In my dream world, I had my flying car parked outside my own little corner store that had a secret elevator leading to my subterranean home which doubled as a self-sufficient bomb shelter. I planned on living off yoghurt, protected from the world by complicated layers of water and lead shielding. I never imagined wanting a wife but I always assumed I would need one for the purposes of having kids or something.
Anyway, those dreams aside, my next best choice for a car would have to be an electric or hybrid car. My father worked on the dream of an electric car using similar technology some years ago. Almost 12 years ago I would say. He explained to me the concept of regenerative braking way before I was old enough to drive a car. I guess ever since then the idea of an electric car has appealed to my geeky sensibilities.
This is my very first car too and so I have found myself lovingly washing it more than I expected I would. The stupid Texas bugs keep splatting on the nice white paint job. I drive a good 60 miles per day and that’s a lot of bugs. To keep the bugs off the windscreen I set off to my faithful Wal-Mart to go get some additive for my windscreen wiper reservoir.
I spent 15 minutes walking up and down the “car cleaning products” aisle, vainly looking for something to use as windscreen wiper fluid. There was every other car cleaning product under the sun but nothing pertaining to windscreens. I eventually grabbed some window cleaner, a little crestfallen at the thought that mighty Wal-Mart had failed me. I walked over to the next aisle and lo and behold. There was a whole aisle (no, I am not kidding, a whole aisle) dedicated to windscreen wiper additive products. I love Wal-Mart.
Another problem I have found is that the big 16 wheelers kick up a lot of stones which fly up and chip the paint. In response to that, I bought a bit of touch-up paint so that I can fastidiously protect the finish against the ravages of the interstate. One could say I have become a little car-proud. I really am proud of my car.
For example, one of the frequent criticisms leveled at the Prius is poor handling. I haven’t had any difficulty with it. The ABS braking and the steering are all top-notch. Here’s an extreme case: I was on my way to work, driving at about 65mph when I came across two eagles feasting on road kill in the other lane (yes, eagles can be carrion birds). I started to slow down. One of these magnificent birds took off. A sensible bird would have flown away from the car, staying in the opposite lane. This was obviously something of a daft bird because it veered into my lane, wings spread wide. I was heading straight for it! I jerked the steering wheel to one side. I swerved my little Prius around an eagle in full flight and missed it by a very small margin. Now that’s what I call handling!
That said, though, the Prius does have very small wheels (for the sake of fuel efficiency). This has an interesting side-effect I didn’t expect: it wheel-spins, even in dry weather.
You see, the small tires combined with a light frame and high torque from the hybrid engine means that if I put my foot down at the lights, I get a little unintentional wheel-spin. It also means that I tend to “take off” at the lights a little faster than your average Texas car (diesel powered 2 ton SUV).
This can cause some people a little consternation.
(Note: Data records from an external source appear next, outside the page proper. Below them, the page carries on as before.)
Learned estimates of DFT results for real and hypothetical materials (not simulated directly).

We ran ML-r²SCAN+rVV10 on a (010)-oriented Sr$_5$Si$_2$P$_6$ surface [Pbam] and found that its surface energy is 0.9 J/m2.
When a (0001)-oriented Fe$_2$Cr$_5$Al$_2$Ti$_5$C$_9$ surface [P-3m1] is calculated with ML-r²SCAN, the surface energy is 1.7 J/m2.
When the (110) surface of LiBaPd [Pnma] is calculated with ML-r²SCAN, the surface energy is 0.5 J/m2.
We ran ML-r²SCAN on a (01-15)-oriented In$_2$Mg$_{24}$Sb$_{13}$Se$_{13}$ surface [R3] and found that its surface energy is 0.5 J/m2.
We ran ML-r²SCAN+rVV10 on a (331)-oriented ZnAu$_2$Te surface [Fm-3m] and found that its surface energy is 0.4 J/m2.
When the (103) surface of Sc6Mn2Ga [Immm] is calculated with ML-r²SCAN, the surface energy is 1.4 J/m2.
We ran ML-r²SCAN on a (11-2)-oriented Au$_2$Ta$_6$Hf surface [C2/m] and found that its surface energy is 2.3 J/m2.
We ran ML-r²SCAN+rVV10 on a (010)-oriented SnY$_2$Se$_4$ surface [Cmc2$_1$] and found that its surface energy is 0.3 J/m2.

One afternoon I was driving home from church and ended up stopping next to the usual SUV at the lights. When we got the green light, I put my foot down, pulling off smoothly with the usual small (unintentional) wheel-spin. The guy in the large SUV next to me must have seen this little white car with the gay bumper sticker whiz past him and got fed up. He sped up to catch me!
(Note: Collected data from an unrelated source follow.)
Compound	Symmetry	Case	Method	Remark	Result
Ca3PtAu	P21/c	(001) surface	ML-r2SCAN+rVV10	-	work function Φ 2.91 eV
film of orthorhombic Zn2SnO4(101) [spinel (111)] on cubic Rb2Se(111)	-	-	ML-r2SCAN+rVV10	this method failed a lab check	ideal work of separation 1.18 J/m2
triclinic C5H6AgN3O3	P1	at 300 K	ML-r2SCAN+rVV10	-	isotopically pure κph 1.21 W m⁻¹ K⁻¹
(210)-oriented orthorhombic ZnSn surface	Pnma	-	ML-r2SCAN	-	work function Φ 4.20 eV
VIr contact to N-terminated diamond(001)	-	-	ML-r2SCAN	-	specific interface energy γi 2.92 J/m2
Hf–Sr–O–N glass (33.1 at.% Hf, 4.5 at.% Sr, 45.5 at.% O and 16.8 at.% N)	-	-	ML-r2SCAN	a learned potential made the glass	DC dielectric constant 20.6
(312)-oriented tetragonal HfTaOs4Ga2 surface	P4/mmm	-	ML-r2SCAN	-	work function Φ 4.28 eV
tetragonal RbNa(OH)2	I4/mcm	-	ML-r2SCAN	-	static εr 8.4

Now, I am not into street racing but there was such a great deal of temptation for me to open the throttle and burn him to the next lights. Instead, I stopped accelerating at the speed limit (35 mph) and let him zoom past me once he had gained enough momentum. He quickly cut in front of me so that at the next lights I would not be able to be so cheeky as to beat him at the lights again.
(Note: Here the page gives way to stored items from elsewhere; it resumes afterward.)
Predictions of a model fitted to DFT for known or invented materials (not simulated directly).

In0.125Ga0.875As0.625Sb0.375/In0.625Al0.375As0.8125Sb0.1875 on InAs(001) by ML-HSE06 + spin-orbit coupling (remark: this method failed a lab check) => conduction band step from In0.125Ga0.875As0.625Sb0.375 to In0.625Al0.375As0.8125Sb0.1875 0.16 eV
monolayer Bi2Te3 on Mo(100) by ML-r²SCAN+rVV10 => ideal work of separation (unrelaxed) 3.90 J/m^2
Ca5O10As2 (100) surface (#4) by ML-r2SCAN meta-GGA => ionization potential (IP) 4.73 eV
AgNdSrSe3 (#63) by ML-r²SCANh (remark: without LO-TO splitting) => ω_max(Γ) 182 1/cm
Te impurity in Ti at T = 750 K by ML-r2SCAN meta-GGA => ΔG_seg at grain boundaries -0.44 eV
melt-quenched amorphous Te0.82Y0.18O1.06N0.57 by ML-r2SCAN meta-GGA (remark: a learned potential made the glass) => predicted E_gap (incl. tail states) 1.89 eV
FrOH·H2O (#38) by ML-r²SCAN, quasi-harmonic to first order => α_V/3 at 300 K (r2SCAN) 27.2 ppm/K
Li2Fe3F8 (P-1), (1-12) surface by ML-r2SCAN meta-GGA => ionization potential (IP) 3.95 eV
MnNiF6 (#9) by ML-r²SCAN+U and HSE06 => static k value 5.59
PtY2N2 (#139) by ML-r²SCAN+rVV10 => bulk modulus 167 GPa
Mo2MnO8 (#2) by ML-r²SCAN+U => formation energy from the elements -1.83 eV atom⁻¹
Sr5Ge2N6 (C2/c), Al on Ge's site by ML-r²SCAN with HSE06 band edges (remark: further charges may be stable) => charge-state transition level (0/-) referenced to the VBM 0.65 eV
Mo3Al2C (110)/Sr3SiO (100) interface by ML-r²SCAN+rVV10 (remark: this method failed a lab check) => work of separation per unit area 1.76 J/m^2
ZnKGe6 (100) surface (#129) by ML-r2SCAN meta-GGA => surface energy per unit area 0.60 J/m^2
Na2MgBr4 (Cmmm) by ML-HSE06 hybrid DFT => predicted bandgap 5.43 eV
1L MoSi2N4/PdBi2 interface by ML-r²SCAN+rVV10 => ideal work of separation (unrelaxed) 0.31 J/m^2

It’s not that the Prius is slow mind you, not by any stretch of the imagination. Since driving down to Austin I have started driving like a Texan rather than a New Zealander. This means 72 in the 65mph zone and 76 in the 70mph zone. I have found myself slipping into 80mph quite comfortably in certain circumstances. Due to this more aggressive driving, my fuel economy has dropped from 48mpg to 44mpg. Still, with the price of petrol at $2 / gallon, it’s not all that bad.
One always has to be careful of the cops when driving at Texas speeds. The general rule of thumb is “never be the fastest car on the road”. The trick is to ensure you’re never in the lead. If a Texan wants to pass you, they will tailgate you mercilessly at 75mph until you pull out into the right-hand-lane and let them pass. I have become expert at darting into the right-hand-lane to let people whiz past, then back into the left hand lane to get around the large truck.
Since arriving here I have done more driving in a month than I did in my entire lifetime (not too hard really). When I return to New Zealand I will be hard pressed to stay still for long.